When Mboweni was appointed in October to replace Nhlanhla Nene as finance minister, the Congress of South African Trade Unions made it clear it should only be a transitional move, Michael Shingange, Cosatu’s first deputy president, said on Tuesday in an interview in Bloomberg’s Johannesburg office.

“This is a man who says people who are 55 years old must retire because they are too old,” Shingange said. “It would be a huge shock for us if Tito Mboweni was to avail himself to be the minister of finance,” after the May election, and that is something Cosatu would oppose, he said.

Cosatu’s problem with Mboweni, who turned 60 last month, is not only his age - given that the powerful labour federation helped Cyril Ramaphosa, 66, take over the presidency. It’s rather the former central bank governor’s stance on state companies that he says are over-staffed and should be sold off -- ideologically opposite to the ruling-party ally’s socialist policies.

It’s now using Mboweni’s own words to motivate why he should go.

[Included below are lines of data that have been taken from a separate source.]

La$_2$AuAlTe$_5$ in Cmc2$_1$
functional: ML-r2SCAN+rVV10
hole effective mass: 0.58 m₀

In$_{0.4375}$Al$_{0.125}$Ga$_{0.4375}$As/In$_{0.125}$Ga$_{0.875}$As$_{0.25}$P$_{0.75}$, pseudomorphic on GaAs$_{0.875}$P$_{0.125}$(001)
functional: ML-HSE06 + spin-orbit coupling
remark: this method failed a lab check
valence band offset (In$_{0.4375}$Al$_{0.125}$Ga$_{0.4375}$As relative to In$_{0.125}$Ga$_{0.875}$As$_{0.25}$P$_{0.75}$): 0.40 eV

Cs$_2$Y$_2$HfZrS$_8$ in P1
functional: ML-r2SCAN+rVV10
hole effective mass: 1.10 m₀

RaSiF6 in R-3m, interstitial F
functional: ML-r2SCAN with HSE06 band edges
remark: further charges may be stable
transition level ε(1-/0) measured from the VBM: 3.24 eV

LaBa$_2$Ge in P4mm
functional: ML-r²SCAN
formation enthalpy: -0.42 eV per atom

Pnma Sn2S3(001) on I-42d MgSiAs2(100)
functional: ML-r2SCAN+rVV10 with HSE06 band edges
valence band offset (Sn$_2$S$_3$ relative to MgSiAs$_2$): -0.11 eV

1L phosphorene supported on CuZn(110)
functional: ML-r2SCAN+rVV10 with HSE06 band edges
remark: this method failed a lab check
Schottky barrier Φ$_n$: 0.46 eV

In$_{0.1875}$Al$_{0.75}$Ga$_{0.0625}$P/Al$_{0.25}$Ga$_{0.75}$As$_{0.375}$P$_{0.625}$, pseudomorphic on Zn$_{0.8125}$Mg$_{0.1875}$Se(001)
functional: ML-HSE06 + spin-orbit coupling
remark: this method failed a lab check
conduction band offset (Al$_{0.25}$Ga$_{0.75}$As$_{0.375}$P$_{0.625}$ relative to In$_{0.1875}$Al$_{0.75}$Ga$_{0.0625}$P): 0.26 eV

a-Hf$_{0.61}$Ta$_{0.26}$Nb$_{0.13}$O$_{2.195}$
functional: ML-r2SCAN+rVV10
remark: a learned potential made the glass
tensile modulus: 124 GPa

Ta$_3$Ir$_{12}$Ge$_2$ in Cm
functional: ML-r²SCAN
Drude plasma energy ħΩ_p: 2.65 eV

Ag$_2$TiGeO$_5$ in Cmc2$_1$, temp. 300 K
functional: ML-r²SCAN
isotopically pure κ$_{ph}$: 1.67 W/m·K

GaN with an a-ZnO$_{0.73}$N$_{0.18}$ overlayer
functional: ML-r2SCAN with hybrid band edges
remark: a learned potential made the glass; this method failed a lab check
conduction-edge offset (barrier for electrons): -0.78 eV

Nb$_6$C$_5$ in C2/m, (131) slab
functional: ML-RPBE
N adsorption energy (RPBE): -1.42 eV

Ti$_5$Sn$_2$As$_2$ in Cmce
functional: ML-r²SCAN
modulus of elasticity in shear: 52 GPa

Cs$_3$Bi$_2$Nb$_3$O$_{12}$ in Cc, temperature: 300
functional: ML-r²SCAN
mean κ$_{lat}$ at 300 K with no phonon–isotope scattering (r2SCAN phonon BTE): 0.85 W/m·K

Rb2FeF5 in Pnma
functional: ML-r2SCAN+U and HSE06
static ε$_r$: 7.1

In the February budget Mboweni proposed offering early retirement to state workers who are 55 and older to help cut the government wage bill. The minister also said in a recent interview with Power FM that it’s time for old people to retire and young people to run the country.

Mboweni won union praise for introducing new labour laws in the mid-1990s but was often criticised by Cosatu during his time at the central bank, for what the federation said was overly tight monetary policy.

Weigh 'irritations'

Another minister in Cosatu’s crosshairs is Public Enterprises Minister Pravin Gordhan, who oversees state firms like cash-strapped power utility Eskom, which the government plans to split into three units. The labour group argues that will lead to privatisation and job cuts.

While Gordhan, 70, was appointed to help restore trust and credibility in Eskom, load shedding and constant crisis-management at the utility show that he is failing, according to Cosatu.

“We have to weigh the irritations of Tito Mboweni and Pravin Gordhan against the progress we have made and the access we have to the ruling party in terms of influencing the policy direction,” Shingange said.